#### What to do:
Write out exactly the lines below that run from the one containing "Sn 4.278 -6.334 -0.245" through the one containing "Sn 6.446 -4.231 8.065", both included, with no other lines.

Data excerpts

********

Relaxed structures: Sn2SiGe2

The amount of P in Sn2SiGe2 was varied, by putting it in place of one Ge atom (next to 1 Ge, 1 Si and 2 Sn) in cells of 40, 20 and 10 atoms. In each cell the atoms and the lattice relaxed.

Sn2SiGe2 (Cm), relaxed in HISS:
{"group": "Cm", "cell": {"a": 21.823, "b": 4.195, "c": 5.938, "beta": 105.51}, "sites": [["Ge", "2a", 0.3045, 0.5, 0.828], ["Ge", "2a", 0.4015, 0.5, 0.1583], ["Ge", "2a", 0.4066, 0, 0.397], ["Ge", "2a", 0.4939, 0, 0.7603], ["Si", "2a", 0.2066, 0.5, 0.9391], ["Si", "2a", 0.4883, 0.5, 0.9767], ["Sn", "2a", 0.0899, 0, 0.3178], ["Sn", "2a", 0.0991, 0.5, 0.6206], ["Sn", "2a", 0.2021, 0, 0.1828], ["Sn", "2a", 0.3074, 0, 0.5694]]}

Sn2SiGe2 (Cm), relaxed in HSE06:
{"group": "Cm", "cell": {"a": 21.965, "b": 4.222, "c": 5.979, "beta": 105.51}, "sites": [["Ge", "2a", 0.006, 0.5, 0.239], ["Ge", "2a", 0.0932, 0.5, 0.6029], ["Ge", "2a", 0.0984, 0, 0.8416], ["Ge", "2a", 0.1955, 0, 0.1721], ["Si", "2a", 0.0118, 0, 0.0234], ["Si", "2a", 0.2934, 0, 0.061], ["Sn", "2a", 0.1925, 0.5, 0.4308], ["Sn", "2a", 0.298, 0.5, 0.8176], ["Sn", "2a", 0.4008, 0, 0.3789], ["Sn", "2a", 0.4104, 0.5, 0.6826]]}

P substituting for Ge (next to 1 Ge, 1 Si and 2 Sn) in Sn2SiGe2 (Cm), 6.25% P, relaxed in r2SCAN:
40
Lattice="-1.6394 -8.468 5.7241 1.6431 -8.4789 -5.7392 9.3785 2.1214 5.7172" pbc="T T T"
Ge 3.227 -8.476 -3.706
Ge 2.712 -10.57 -2.401
Ge 2.724 -6.383 -2.391
Ge 0.518 -14.846 -1.319
Ge 0.49 -10.602 -1.296
Sn 6.952 -6.384 -1.269
Ge 0.503 -6.34 -1.296
Ge 0.519 -2.107 -1.297
Sn 4.312 -10.58 -0.265
Sn 4.32 -6.365 -0.256
Si 0.282 -12.729 -0.023
Si 0.29 -8.471 -0.042
Si 0.287 -4.223 -0.006
Sn 8.843 -6.345 0.791
P 3.94 -8.473 1.246
Ge 3.936 -12.702 1.265
Ge 3.94 -4.247 1.279
Ge 1.578 -12.723 2.037
Ge 1.591 -8.47 2.017
Ge 1.582 -4.221 2.05
Sn 8.121 -8.475 2.391
Sn 8.136 -4.213 2.402
Si 5.543 -8.47 2.933
Si 5.596 -12.722 3.001
Si 5.597 -4.224 3.015
Si 5.611 0.001 2.988
Ge 1.111 -10.601 3.323
Ge 1.112 -6.343 3.328
Sn 5.273 -10.588 4.417
Sn 5.283 -6.36 4.43
Sn 5.304 -2.094 4.465
Sn 2.672 -10.599 5.461
Sn 2.675 -6.337 5.463
Si -1.361 -8.468 5.715
Sn 7.189 -10.574 6.471
Sn 7.204 -6.364 6.493
Sn 7.202 -2.117 6.519
Ge 2.305 -8.468 6.977
Sn 6.516 -8.473 8.134
Sn 6.497 -4.249 8.132

P substituting for Ge (next to 1 Ge, 1 Si and 2 Sn) in Sn2SiGe2 (Cm), 6.25% P, relaxed in PBEsol:
40
Lattice="-1.6351 -8.4397 5.7052 1.6391 -8.4522 -5.7225 9.3546 2.115 5.6996" pbc="T T T"
Ge 3.221 -8.449 -3.694
Ge 2.696 -10.535 -2.4
Ge 2.71 -6.364 -2.389
Ge 0.515 -14.801 -1.319
Ge 0.481 -10.57 -1.291
Sn 6.937 -6.368 -1.256
Ge 0.496 -6.316 -1.291
Ge 0.516 -2.098 -1.292
Sn 4.293 -10.542 -0.267
Sn 4.305 -6.347 -0.258
Si 0.292 -12.692 -0.028
Si 0.299 -8.443 -0.048
Si 0.297 -4.206 -0.007
Sn 8.832 -6.322 0.794
P 3.925 -8.445 1.237
Ge 3.925 -12.66 1.26
Ge 3.928 -4.234 1.276
Ge 1.574 -12.684 2.034
Ge 1.594 -8.442 2.008
Ge 1.579 -4.205 2.049
Sn 8.091 -8.449 2.386
Sn 8.11 -4.192 2.398
Si 5.524 -8.443 2.917
Si 5.582 -12.685 2.993
Si 5.582 -4.207 3.008
Si 5.597 0.001 2.978
Ge 1.105 -10.565 3.303
Ge 1.107 -6.324 3.31
Sn 5.259 -10.552 4.403
Sn 5.274 -6.341 4.418
Sn 5.289 -2.084 4.459
Sn 2.661 -10.566 5.439
Sn 2.667 -6.314 5.441
Si -1.35 -8.439 5.694
Sn 7.181 -10.536 6.442
Sn 7.197 -6.345 6.471
Sn 7.194 -2.109 6.499
Ge 2.299 -8.439 6.952
Sn 6.496 -8.447 8.112
Sn 6.475 -4.237 8.108

P substituting for Ge (next to 1 Ge, 1 Si and 2 Sn) in Sn2SiGe2 (Cm), 6.25% P, relaxed in HISS:
40
Lattice="-1.623 -8.4254 5.6798 1.6259 -8.432 -5.6886 9.2961 2.1085 5.673" pbc="T T T"
Ge 3.196 -8.431 -3.669
Ge 2.691 -10.513 -2.375
Ge 2.703 -6.348 -2.37
Ge 0.513 -14.768 -1.305
Ge 0.482 -10.546 -1.284
Ge 0.496 -6.307 -1.285
Sn 6.882 -6.348 -1.251
Ge 0.515 -2.095 -1.289
Sn 4.271 -10.521 -0.251
Sn 4.278 -6.334 -0.245
Si 0.272 -12.661 -0.022
Si 0.283 -8.427 -0.042
Si 0.278 -4.2 -0.008
Sn 8.755 -6.312 0.79
P 3.906 -8.428 1.234
Ge 3.905 -12.635 1.257
Ge 3.907 -4.224 1.267
Ge 1.564 -12.656 2.027
Ge 1.58 -8.427 2.006
Ge 1.568 -4.199 2.038
Sn 8.051 -8.431 2.371
Sn 8.067 -4.192 2.384
Si 5.496 -8.425 2.921
Si 5.551 -12.657 2.99
Si 5.551 -4.202 3
Si 5.565 0.002 2.974
Ge 1.111 -10.546 3.3
Ge 1.111 -6.31 3.302
Sn 5.225 -10.533 4.386
Sn 5.235 -6.326 4.399
Sn 5.252 -2.083 4.431
Sn 2.653 -10.546 5.424
Sn 2.655 -6.306 5.424
Si -1.352 -8.425 5.667
Sn 7.117 -10.521 6.426
Sn 7.134 -6.334 6.445
Sn 7.129 -2.11 6.468
Ge 2.29 -8.425 6.92
Sn 6.463 -8.43 8.069
Sn 6.446 -4.231 8.065

P substituting for Ge (next to 1 Ge, 1 Si and 2 Sn) in Sn2SiGe2 (Cm), 6.25% P, relaxed in HSE06:
40
Lattice="-1.6378 -8.4616 5.7215 1.6426 -8.4751 -5.7402 9.371 2.1207 5.7165" pbc="T T T"
Ge 3.226 -8.472 -3.709
Ge 2.711 -10.565 -2.4
Ge 2.723 -6.381 -2.389
Ge 0.514 -14.838 -1.324
Ge 0.484 -10.596 -1.299
Sn 6.947 -6.383 -1.268
Ge 0.497 -6.336 -1.299
Ge 0.515 -2.105 -1.3
Sn 4.314 -10.57 -0.266
Sn 4.321 -6.364 -0.256
Si 0.275 -12.721 -0.025
Si 0.284 -8.467 -0.043
Si 0.28 -4.22 -0.006
Sn 8.833 -6.341 0.79
P 3.941 -8.468 1.239
Ge 3.94 -12.693 1.26
Ge 3.942 -4.245 1.276
Ge 1.578 -12.715 2.033
Ge 1.595 -8.464 2.012
Ge 1.582 -4.218 2.048
Sn 8.112 -8.47 2.384
Sn 8.129 -4.211 2.397
Si 5.54 -8.465 2.932
Si 5.597 -12.715 3.003
Si 5.597 -4.22 3.018
Si 5.61 0.002 2.993
Ge 1.114 -10.594 3.323
Ge 1.115 -6.339 3.329
Sn 5.271 -10.581 4.413
Sn 5.281 -6.356 4.426
Sn 5.301 -2.092 4.465
Sn 2.676 -10.592 5.457
Sn 2.68 -6.331 5.461
Si -1.366 -8.462 5.712
Sn 7.178 -10.565 6.468
Sn 7.193 -6.359 6.491
Sn 7.191 -2.115 6.519
Ge 2.309 -8.461 6.972
Sn 6.51 -8.466 8.128
Sn 6.491 -4.247 8.126

P substituting for Ge (next to 1 Ge, 1 Si and 2 Sn) in Sn2SiGe2 (Cm), 12.5% P, relaxed in r2SCAN:
20
Lattice="-1.6368 -4.257 5.706 1.6366 -4.2598 -5.7081 9.3525 2.1308 5.6912" pbc="T T T"
Ge 3.195 -4.256 -3.677
Ge 0.486 -6.398 -1.3
Ge 0.52 -2.12 -1.276
Sn 4.296 -2.138 -0.237
Si 0.326 -4.262 -0.034
Sn 8.812 -2.121 0.77
P 3.92 -4.261 1.265
Ge 3.917 0.002 1.281
Ge 1.598 -4.26 2.053
Sn 8.075 -4.263 2.368
Sn 8.141 0.005 2.399
Si 5.498 -4.257 2.958
Si 5.602 0.002 2.985
Ge 1.103 -6.414 3.32
Ge 1.084 -2.101 3.311
Sn 5.27 -6.399 4.424
Sn 5.282 -2.115 4.43
Sn 2.655 -2.12 5.458
Si -1.357 -4.255 5.68
Sn 7.212 -2.134 6.477

P substituting for Ge (next to 1 Ge, 1 Si and 2 Sn) in Sn2SiGe2 (Cm), 12.5% P, relaxed in PBEsol:
20
Lattice="-1.6325 -4.2438 5.6862 1.6321 -4.2455 -5.6876 9.3238 2.1237 5.6699" pbc="T T T"
Ge 3.185 -4.241 -3.661
Ge 0.474 -6.379 -1.297
Ge 0.515 -2.111 -1.269
Sn 4.28 -2.135 -0.235
Si 0.34 -4.249 -0.04
Sn 8.794 -2.114 0.769
P 3.904 -4.248 1.257
Ge 3.904 0.003 1.278
Ge 1.6 -4.247 2.048
Sn 8.037 -4.25 2.359
Sn 8.116 0.007 2.392
Si 5.474 -4.244 2.95
Si 5.588 0.002 2.975
Ge 1.096 -6.391 3.304
Ge 1.072 -2.096 3.293
Sn 5.255 -6.379 4.413
Sn 5.269 -2.107 4.42
Sn 2.642 -2.111 5.436
Si -1.346 -4.24 5.657
Sn 7.205 -2.127 6.454

P substituting for Ge (next to 1 Ge, 1 Si and 2 Sn) in Sn2SiGe2 (Cm), 12.5% P, relaxed in HISS:
20
Lattice="-1.6224 -4.2202 5.6655 1.6242 -4.2315 -5.6734 9.2771 2.1162 5.6557" pbc="T T T"
Ge 3.174 -4.226 -3.655
Ge 0.484 -6.35 -1.303
Ge 0.515 -2.103 -1.277
Sn 4.265 -2.123 -0.229
Si 0.315 -4.23 -0.038
Sn 8.728 -2.104 0.763
P 3.895 -4.23 1.25
Ge 3.891 0.002 1.271
Ge 1.593 -4.226 2.034
Sn 8.014 -4.233 2.344
Sn 8.077 0.006 2.379
Si 5.462 -4.224 2.943
Si 5.56 0.003 2.973
Ge 1.105 -6.363 3.299
Ge 1.086 -2.084 3.293
Sn 5.224 -6.349 4.392
Sn 5.235 -2.1 4.399
Sn 2.639 -2.099 5.427
Si -1.357 -4.218 5.642
Sn 7.142 -2.114 6.43

P substituting for Ge (next to 1 Ge, 1 Si and 2 Sn) in Sn2SiGe2 (Cm), 12.5% P, relaxed in HSE06:
20
Lattice="-1.6345 -4.2527 5.7056 1.6347 -4.2572 -5.7088 9.3414 2.1293 5.6919" pbc="T T T"
Ge 3.193 -4.253 -3.678
Ge 0.479 -6.393 -1.304
Ge 0.514 -2.117 -1.279
Sn 4.295 -2.14 -0.234
Si 0.323 -4.259 -0.036
Sn 8.795 -2.12 0.771
P 3.921 -4.258 1.262
Ge 3.918 0.002 1.28
Ge 1.602 -4.256 2.051
Sn 8.062 -4.261 2.363
Sn 8.131 0.006 2.395
Si 5.493 -4.254 2.962
Si 5.599 0.003 2.991
Ge 1.106 -6.408 3.322
Ge 1.085 -2.099 3.314
Sn 5.264 -6.394 4.424
Sn 5.276 -2.113 4.43
Sn 2.656 -2.115 5.46
Si -1.362 -4.25 5.681
Sn 7.2 -2.132 6.476

P substituting for Ge (next to 1 Ge, 1 Si and 2 Sn) in Sn2SiGe2 (Cm), 25% P, relaxed in r2SCAN:
10
Lattice="-0.0002 -4.4064 0 -1.59 0 5.55 -9.2091 2.2036 -5.5704" pbc="T T T"
Ge -7.631 -2.203 -3.543
Ge -8.077 0 -2.356
Ge -10.308 0 -1.262
Sn -4.044 0 -1.268
Si -10.447 -2.203 -0.1
Sn -6.616 0 -0.125
Sn -2.102 0 0.752
P -6.941 -2.203 1.213
Sn -2.838 -2.203 2.281
Si -5.394 -2.203 2.899

P substituting for Ge (next to 1 Ge, 1 Si and 2 Sn) in Sn2SiGe2 (Cm), 25% P, relaxed in PBEsol:
10
Lattice="-0.0001 -4.4037 -0.0001 -1.5805 0.0001 5.5018 -9.1803 2.2023 -5.5295" pbc="T T T"
Ge -7.603 -2.201 -3.509
Ge -8.057 0 -2.353
Ge -10.279 0.001 -1.252
Sn -4.028 0 -1.258
Si -10.39 -2.201 -0.115
Sn -6.6 0 -0.125
Sn -2.076 0 0.747
P -6.922 -2.201 1.191
Sn -2.835 -2.202 2.26
Si -5.38 -2.202 2.871

P substituting for Ge (next to 1 Ge, 1 Si and 2 Sn) in Sn2SiGe2 (Cm), 25% P, relaxed in HISS:
10
Lattice="-0.0002 -4.3834 0 -1.5708 0 5.4949 -9.1343 2.1921 -5.5254" pbc="T T T"
Ge -7.555 -2.191 -3.517
Ge -7.992 0 -2.334
Ge -10.217 0 -1.268
Sn -4.025 0 -1.264
Si -10.366 -2.191 -0.105
Sn -6.561 0 -0.109
Sn -2.1 0 0.736
P -6.872 -2.191 1.185
Sn -2.808 -2.192 2.25
Si -5.343 -2.191 2.869

P substituting for Ge (next to 1 Ge, 1 Si and 2 Sn) in Sn2SiGe2 (Cm), 25% P, relaxed in HSE06:
10
Lattice="-0.0002 -4.4114 0 -1.5826 0 5.5371 -9.1844 2.2062 -5.5625" pbc="T T T"
Ge -7.602 -2.205 -3.539
Ge -8.043 0 -2.351
Ge -10.282 0 -1.269
Sn -4.041 0 -1.27
Si -10.417 -2.205 -0.107
Sn -6.6 0 -0.109
Sn -2.101 0 0.745
P -6.913 -2.205 1.203
Sn -2.83 -2.206 2.267
Si -5.378 -2.206 2.895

********

#### Answer box:
Sn 4.278 -6.334 -0.245
Si 0.272 -12.661 -0.022
Si 0.283 -8.427 -0.042
Si 0.278 -4.2 -0.008
Sn 8.755 -6.312 0.79
P 3.906 -8.428 1.234
Ge 3.905 -12.635 1.257
Ge 3.907 -4.224 1.267
Ge 1.564 -12.656 2.027
Ge 1.58 -8.427 2.006
Ge 1.568 -4.199 2.038
Sn 8.051 -8.431 2.371
Sn 8.067 -4.192 2.384
Si 5.496 -8.425 2.921
Si 5.551 -12.657 2.99
Si 5.551 -4.202 3
Si 5.565 0.002 2.974
Ge 1.111 -10.546 3.3
Ge 1.111 -6.31 3.302
Sn 5.225 -10.533 4.386
Sn 5.235 -6.326 4.399
Sn 5.252 -2.083 4.431
Sn 2.653 -10.546 5.424
Sn 2.655 -6.306 5.424
Si -1.352 -8.425 5.667
Sn 7.117 -10.521 6.426
Sn 7.134 -6.334 6.445
Sn 7.129 -2.11 6.468
Ge 2.29 -8.425 6.92
Sn 6.463 -8.43 8.069
Sn 6.446 -4.231 8.065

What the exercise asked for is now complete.